The term which was adapted from “farm to table” comes from the idea that with less time and fewer hands for the food to get from the farm to the food truck, the fresher, more environmentally sensitive and community minded it is. This can include growing your own garden for sustainable consumption at home or for your mobile food business.

Benefits From The Farm to Food Truck Concept:

Outside of the fact that you can greatly impact the economy of your community, health of your customers as well as the bottom line of your food cost budget as a result of buying from a local farm as your main food supplier.

  • Support the local economy. Money stays within your community, which in turn directly supports your food truck business. Advertise the information about the farm that grows your food. Engage your customers with your locally-minded concept and inspire your neighbors to support local commerce as well.
  • Keep inventory longer. Food that is purchased directly from the farm will naturally last longer on your storage shelves. It hasn’t spent time in a processing plant or on a delivery truck during the shipping process. It came straight from the ground to you, meaning you just bought yourself more time to think creatively.
  • Invest in value. Many local farmers will compete with nationally recognized grocery store chains, but at times may charge a bit more because the quality of product that is being sold may be greater. Local produce and meat is more likely to be organic which increases the value of your menu.
  • Create a local partnership. Building a business partnership between your business and local farmers, and other food trucks that support local business, can create a marketing network that promotes and sustains the local economy.

Challenges of Farm to Food Trucking:

  • Buying meat locally. Buying locally raised and processed meat, fish and poultry can be challenging. The U.S. Department of Agriculture restricts the number of birds a farmer can process on site and does not allow any red meat processing for small farm operations. Because of this, the meat may have been locally and organically raised with an emphasis on humane standards, but the slaughter and processing of the meat animals are probably (with the exception of poultry) handled off site.
  • Finding off-season produce. There will be periods between planting and harvesting when produce may not be as bountiful. However, many farmers do have greenhouses where produce can be grown during colder months.
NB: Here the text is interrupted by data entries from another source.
Simulation summary

Q: What does HSE06 give for Te substituting for Al in Al2O3 (space group Pbcn) (1 in 16)?
A: The a is 7.073 angstrom, the cell length b is 4.887 angstrom, the unit cell dimension c is 5.011 angstrom, the average bond length at the dopant site (6 nearest neighbors) is 2.230 angstrom and the relative change in mean atomic volume is 4.653 %.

DFT results

Q: What does r²SCAN with HSE06 band edges give for P_i in CuAu-ordered GaAs0.5P0.5 (under the most favorable growth conditions for the defect)?
A: The defect formation energy at the valence band maximum (q = +3) is 3.53 eV, the defect formation energy at the valence band maximum (q = +2) is 3.22 eV, the defect formation energy at the valence band maximum (q = +1) is 2.87 eV, the defect formation energy at the valence band maximum (q = 0) is 3.42 eV and the defect formation energy at the valence band maximum (q = -1) is 4.42 eV.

Al₁₀Fe₂₁Ta₉ (P4/mmm, #123) by r2SCAN -> formation enthalpy -0.25 eV atom⁻¹
K₃TeSe₂Cl (Amm2, #38) by r²SCAN+rVV10 -> formation enthalpy -1.30 eV atom⁻¹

Simulation summary

| Compound | Symmetry | Method | Volume per atom [Å³ per atom] |
|---|---|---|---|
| Mg4ZnS4Se | Cm | r²SCAN | 22.6 |
| ordered Ta₁.₅Nb₂.₅Si₃ | Amm2 | PBEsol | 15.7 |
| KRuS3 | R-3m | B3PW91 | 23.7 |
| LiAg₂PO₄ | I-4 | r²SCAN+D4 | 12.0 |
| MgAs2 | Pna21 | MACE-MPA-0 (machine-learned potential) | 27.6 |
| BiY₄Te₃ | Cmmm | LDA | 27.9 |
| RuOsTe4 | P2/m | PET-OMAD-S (machine-learned potential) | 22.9 |
| GeAs₅ | C2/m | r²SCAN | 19.6 |
| Cd2Sn2BiSb3 | C2 | r²SCAN | 35.7 |
| Co₆ScGe₄Si₂ | P6/mmm | PET-OMat-S (machine-learned potential) | 12.8 |
| PbSr₄S₅ | I4/mmm | r²SCAN | 27.4 |
| AgY₅Se₃S | Cm | r²SCAN | 23.9 |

YAB (YAl3(BO3)4) (R32), O vacancy, site 18f at 0.03 0.82 0.19
functional: HSE06 hybrid DFT
transition level ε(2+/0) measured from the VBM: 4.13 eV
transition level ε(2+/0) measured down from the CBM: 3.24 eV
{"compound": "tetragonal GaBe2PN4", "space_group": "I-4", "system": "spin polarisation off", "method": "r²SCAN", "calculated bandgap energy [eV]": 4.44}
{"compound": "monoclinic OsCoSiP7", "space_group": "Pc", "method": "DD-r2SCANH with spin-orbit coupling", "calculated bandgap energy [eV]": 0.91}
{"compound": "orthorhombic Ag2LiSbS4", "space_group": "Pmn21", "method": "DD-RSH-CAM with spin-orbit coupling", "calculated bandgap energy [eV]": 2.26}
{"compound": "AgGa15O16F16", "space_group": "P2", "method": "HSE", "calculated bandgap energy [eV]": 2.32}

Simulation summary

We ran r2SCAN+rVV10 on the reaction C3H9OSi* + H2 → C3H10OSi + H* at a full inhibitor layer of (dimethylamino)trimethylsilane (bound by SiMe3(NMe2) + H* → SiC3H9* + C2H7N; 2.7 per nm²) on amorphous WO3 with 4.1 OH per nm² (a model of tungsten's native oxide) (1.46 nm² cell) (remark: one patch of a glass that a learned potential made) and found that its length of the new H-W bond in the product is 1.74 Å.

DFT results

compound, system, method, remark, activation energy for reaction out of the adsorbed state from the Arrhenius equation at 400 °C [eV], "log₁₀ of the Arrhenius prefactor for the surface reaction starting from the adsorbed state, in s⁻¹, at 400 °C", log10 of the rate constant from the adsorbed state in s⁻¹ at 400 °C, log10 of the backward rate constant (s⁻¹) at 400 °C, "log10 of the gross forward rate per site in s⁻¹ at 400 °C, not corrected for the reverse reaction"
clean Mo(110) surface, "reaction MoO2Cl2 → MoOCl2* + O* at a full inhibitor layer of methanesulfonic acid (bound by MeSO3H → CH3SO3* + ½ H2; 5.9 per nm²), A = 1.54 nm², P = 10 Pa", transition-state theory on r²SCAN+rVV10, "not checked against measurements; an inhibitor lifts off the surface, over an unknown barrier; from a constrained structure, not a true saddle; includes a rearrangement of the surface; the inhibitors move aside, over an unknown barrier; the top may be a constrained point on the way into the layer; with estimated vibrations", 1.34, 13.6, 3.5, 2.8, -4.1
DFT results

formula	space group	method	volume [Å³ per atom]
C14H13AuCl2N4O2	P-1, no. 2	r2SCAN+rVV10	10.2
Crystal, Method, Remark, Result
cubic InSb(100)/cubic BaSnO3(100), r²SCAN+rVV10 with HSE06 band edges, -, valence band step from BaSnO3 to InSb 2.83 eV; conduction band step from BaSnO3 to InSb 0.33 eV
InP(110) covered by La2Ni3, r²SCAN with HSE06 band edges, this method failed its lab check, n-type barrier height 0.36 eV; p-type barrier height 0.98 eV
P43212 Cu2S(100) on Pnma MoO3(100), r²SCAN+rVV10, -, work of separation W_sep 0.47 J/m^2; minimum interfacial distance 1.92 Å; interfacial dipole energy -1.45 eV
"Zn0.875Mg0.125S0.4375Se0.5625/Ge interface, (110) orientation, at the in-plane lattice constant of GaAs", HSE06 + SOC, -, valence band step from Ge to Zn0.875Mg0.125S0.4375Se0.5625 -1.810 eV; computed band gap of Zn0.875Mg0.125S0.4375Se0.5625 2.596 eV; computed band gap of Ge 0.711 eV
When the Au_Hg defect (site 3 of 3) in cadmium mercury zinc telluride Cd₂Hg₃Zn₂Te₇ in P1 (1 of 6 replaced) is calculated with DFT-PBEsol, the substitution energy is 0.7 eV. We ran MACE-MPA-0 (machine-learned potential) on the Hg_Zn defect in magnesium cadmium zinc sulfide MgCdZn₂S₄ in I-42m (1 of 8 replaced) and found that its substitution energy is 1.4 eV.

Discuss off-season options with your partnered farmer or farmers ahead of time to avoid lack luster deliveries.
  • Setting-up in the city. Maybe there isn’t a farm just down the road from where your food truck operates. This is the case for many mobile food businesses, but chances are there is a farm within a reasonable enough distance to your urban area. Visit your local farmer’s market and inquire about locations. Learn about delivery options for your establishment, or show up early and stock up weekly at the market.

RELATED: Sustainable Shopping Tips For Food Truck Owners

Find out more on sustainability

Try one of these organizations if you are interested in getting started  Sustainabletable.org or Americanfarmtotable.com

The Bottom Line

The farm to food truck (table) business model supports your local ecology and economy. Many food truck owners who have joined this movement have also developed composting programs to assure that their business stays green from start to finish.

Consider buying locally to strengthen your neighboring rural community as well as your immediate neighborhood’s economy.